• [What you should do]:
According to the call for papers on the British short story cycle, on what dates and at which university is the conference being held?

• [Excerpt provided]:
★ ★ ★ ★

CFP The British Short Story Cycle

CONSTRUCTING COHERENCE IN THE BRITISH SHORT STORY CYCLE

15-16 October 2015

Johannes Gutenberg University (Mainz, Germany)

Patrick Alasdair Gill (Mainz) and Florian Kläger (Würzburg)

While the American short story cycle has recently been the object of extensive critical discussion, the same can hardly be said of its British counterpart. Still, thematically unified short story cycles would appear to constitute an established feature of the British literary landscape: recent specimens include Graham Swift’s Learning to Swim, Salman Rushdie’s East, West, Julian Barnes’s Cross Channel, Adam Thorpe’s Shifts, Sara Maitland’s Moss Witch, A. L. Kennedy’s What Becomes, and Kazuo Ishiguro’s Nocturnes. By reference to these and other British examples of the form, this conference aims to explore the generic characteristics of the short story cycle alongside and against those of the novel and the short story collection, pursuing questions such as:

  •  What are specific effects of a story cycle’s coherence as against that of a novel on one end of the spectrum and a story collection/compilation on the other?
  •  How can the construction of coherence in the short story cycle be situated generically vis-à-vis other narrative cycles (e.g., in television, film, comics, web videos, etc.)?
  •  How do readers participate in the production of such coherence? Does reader participation in the short story cycle differ qualitatively from the creation of coherence in other genres?
  •  What aspects, other than recurrent themes or characters, can serve as agents of coherence?
  •  If the cycle relies on recurrent themes and characters, how is their function enhanced by use in a story cycle rather than a novel or other longer narrative genres?
  •  What insights are to be gained from comparisons between the short story cycle in the British Isles and in other literatures?
  •  What are forms and functions of paratextual features in short story cycles?
  •  Which economic or other material aspects have (had) a decisive impact on the development of the genre in Britain?

★ ★ ★ ★

• [Exercise data]:
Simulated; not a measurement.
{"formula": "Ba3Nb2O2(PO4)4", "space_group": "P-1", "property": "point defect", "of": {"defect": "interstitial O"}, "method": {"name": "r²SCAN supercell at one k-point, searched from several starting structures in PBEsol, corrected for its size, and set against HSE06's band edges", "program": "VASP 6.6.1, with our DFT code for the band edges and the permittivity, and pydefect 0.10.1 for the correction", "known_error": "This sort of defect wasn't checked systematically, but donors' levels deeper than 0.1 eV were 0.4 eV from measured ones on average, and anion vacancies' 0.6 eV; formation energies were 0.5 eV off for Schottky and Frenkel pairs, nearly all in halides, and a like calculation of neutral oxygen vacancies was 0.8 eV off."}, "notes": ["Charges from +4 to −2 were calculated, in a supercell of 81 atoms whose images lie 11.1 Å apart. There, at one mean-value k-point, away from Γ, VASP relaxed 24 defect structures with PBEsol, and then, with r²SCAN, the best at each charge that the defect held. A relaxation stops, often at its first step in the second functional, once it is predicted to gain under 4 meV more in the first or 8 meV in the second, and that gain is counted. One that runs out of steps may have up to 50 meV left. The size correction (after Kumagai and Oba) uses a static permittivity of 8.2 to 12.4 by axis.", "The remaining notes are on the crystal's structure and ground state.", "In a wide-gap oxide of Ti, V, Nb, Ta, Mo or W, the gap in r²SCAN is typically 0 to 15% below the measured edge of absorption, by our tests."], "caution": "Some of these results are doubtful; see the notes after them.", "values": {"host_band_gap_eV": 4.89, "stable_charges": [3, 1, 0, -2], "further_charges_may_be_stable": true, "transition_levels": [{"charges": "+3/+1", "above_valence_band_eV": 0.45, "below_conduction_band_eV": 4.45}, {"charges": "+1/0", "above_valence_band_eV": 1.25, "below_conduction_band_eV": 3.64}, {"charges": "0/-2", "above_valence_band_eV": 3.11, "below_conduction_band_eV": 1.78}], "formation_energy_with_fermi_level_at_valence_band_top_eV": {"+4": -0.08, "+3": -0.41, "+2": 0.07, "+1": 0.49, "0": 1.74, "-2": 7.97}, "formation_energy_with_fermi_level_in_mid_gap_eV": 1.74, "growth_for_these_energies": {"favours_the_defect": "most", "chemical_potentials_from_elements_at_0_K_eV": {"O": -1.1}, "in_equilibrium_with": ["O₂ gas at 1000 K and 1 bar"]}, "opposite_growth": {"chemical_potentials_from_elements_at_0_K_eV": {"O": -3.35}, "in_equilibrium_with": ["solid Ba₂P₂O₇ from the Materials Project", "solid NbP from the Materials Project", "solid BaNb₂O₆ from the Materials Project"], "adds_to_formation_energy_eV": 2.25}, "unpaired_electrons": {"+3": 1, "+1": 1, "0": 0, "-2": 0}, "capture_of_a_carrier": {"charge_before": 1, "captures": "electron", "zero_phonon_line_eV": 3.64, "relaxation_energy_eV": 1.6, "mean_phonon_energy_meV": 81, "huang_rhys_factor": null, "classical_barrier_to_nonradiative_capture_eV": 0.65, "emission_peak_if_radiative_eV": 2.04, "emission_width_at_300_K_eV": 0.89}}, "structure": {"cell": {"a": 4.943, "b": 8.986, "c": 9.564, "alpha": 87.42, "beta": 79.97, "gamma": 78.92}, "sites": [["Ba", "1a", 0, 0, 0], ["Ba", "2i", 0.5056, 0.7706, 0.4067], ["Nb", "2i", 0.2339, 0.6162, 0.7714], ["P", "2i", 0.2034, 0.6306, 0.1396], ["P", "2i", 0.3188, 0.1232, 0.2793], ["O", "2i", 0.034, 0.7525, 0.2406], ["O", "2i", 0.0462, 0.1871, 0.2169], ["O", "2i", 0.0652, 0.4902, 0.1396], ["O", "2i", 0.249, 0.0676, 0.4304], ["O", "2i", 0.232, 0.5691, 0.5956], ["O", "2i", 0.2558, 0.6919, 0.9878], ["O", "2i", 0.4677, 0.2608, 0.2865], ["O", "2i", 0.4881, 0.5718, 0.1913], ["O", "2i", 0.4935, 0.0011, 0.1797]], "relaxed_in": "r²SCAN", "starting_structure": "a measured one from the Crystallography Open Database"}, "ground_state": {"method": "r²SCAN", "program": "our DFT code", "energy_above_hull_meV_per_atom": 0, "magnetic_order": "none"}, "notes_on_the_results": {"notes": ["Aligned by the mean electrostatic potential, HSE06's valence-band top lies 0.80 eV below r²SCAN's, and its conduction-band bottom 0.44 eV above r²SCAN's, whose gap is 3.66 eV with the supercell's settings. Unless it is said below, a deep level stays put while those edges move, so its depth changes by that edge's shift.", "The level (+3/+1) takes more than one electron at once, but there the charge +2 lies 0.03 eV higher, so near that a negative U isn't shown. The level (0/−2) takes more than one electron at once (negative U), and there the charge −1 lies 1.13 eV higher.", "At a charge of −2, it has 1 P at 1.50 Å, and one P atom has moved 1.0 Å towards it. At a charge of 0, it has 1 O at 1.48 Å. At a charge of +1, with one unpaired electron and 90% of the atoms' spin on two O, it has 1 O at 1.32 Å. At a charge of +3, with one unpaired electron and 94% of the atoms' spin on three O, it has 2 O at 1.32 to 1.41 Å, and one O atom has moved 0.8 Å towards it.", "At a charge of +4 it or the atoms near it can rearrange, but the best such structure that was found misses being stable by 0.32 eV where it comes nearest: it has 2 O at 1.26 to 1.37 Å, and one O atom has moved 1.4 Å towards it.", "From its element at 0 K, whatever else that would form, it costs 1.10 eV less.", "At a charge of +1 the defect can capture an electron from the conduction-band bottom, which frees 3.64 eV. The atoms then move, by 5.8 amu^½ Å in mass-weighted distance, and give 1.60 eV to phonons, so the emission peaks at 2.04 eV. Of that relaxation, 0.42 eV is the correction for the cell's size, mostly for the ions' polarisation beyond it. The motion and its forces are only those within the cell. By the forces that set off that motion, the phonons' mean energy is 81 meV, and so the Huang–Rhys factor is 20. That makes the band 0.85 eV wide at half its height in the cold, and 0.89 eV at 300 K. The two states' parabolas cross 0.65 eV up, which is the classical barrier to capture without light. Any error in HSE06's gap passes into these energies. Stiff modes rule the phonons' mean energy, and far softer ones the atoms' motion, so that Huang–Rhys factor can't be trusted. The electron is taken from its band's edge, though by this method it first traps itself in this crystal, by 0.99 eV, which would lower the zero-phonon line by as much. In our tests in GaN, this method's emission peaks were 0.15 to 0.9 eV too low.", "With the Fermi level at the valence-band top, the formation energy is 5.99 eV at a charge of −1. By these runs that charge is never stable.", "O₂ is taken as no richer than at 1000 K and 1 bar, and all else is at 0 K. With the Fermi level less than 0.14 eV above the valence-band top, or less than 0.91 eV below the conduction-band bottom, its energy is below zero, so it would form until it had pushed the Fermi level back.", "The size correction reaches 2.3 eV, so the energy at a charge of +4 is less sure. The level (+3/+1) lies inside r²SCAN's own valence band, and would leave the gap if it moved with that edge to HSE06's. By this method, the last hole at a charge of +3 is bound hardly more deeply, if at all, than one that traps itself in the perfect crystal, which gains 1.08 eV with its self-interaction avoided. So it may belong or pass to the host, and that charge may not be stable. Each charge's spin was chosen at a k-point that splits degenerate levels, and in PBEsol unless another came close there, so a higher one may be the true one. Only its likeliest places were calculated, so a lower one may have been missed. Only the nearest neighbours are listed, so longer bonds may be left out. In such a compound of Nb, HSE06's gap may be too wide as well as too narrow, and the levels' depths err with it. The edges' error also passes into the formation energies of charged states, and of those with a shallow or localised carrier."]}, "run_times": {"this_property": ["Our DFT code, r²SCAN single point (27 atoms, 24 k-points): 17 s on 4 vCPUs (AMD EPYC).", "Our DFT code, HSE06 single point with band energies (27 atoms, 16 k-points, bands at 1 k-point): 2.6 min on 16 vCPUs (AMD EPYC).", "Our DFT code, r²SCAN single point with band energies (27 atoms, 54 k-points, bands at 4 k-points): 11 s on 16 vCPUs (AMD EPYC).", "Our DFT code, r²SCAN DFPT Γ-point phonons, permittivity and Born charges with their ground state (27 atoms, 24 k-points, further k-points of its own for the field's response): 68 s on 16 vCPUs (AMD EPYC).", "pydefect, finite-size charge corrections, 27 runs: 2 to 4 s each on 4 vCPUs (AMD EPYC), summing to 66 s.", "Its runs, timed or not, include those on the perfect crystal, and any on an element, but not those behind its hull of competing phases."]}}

★ ★ ★ ★

• [Exercise solution]:
15-16 October 2015, at Johannes Gutenberg University (Mainz, Germany).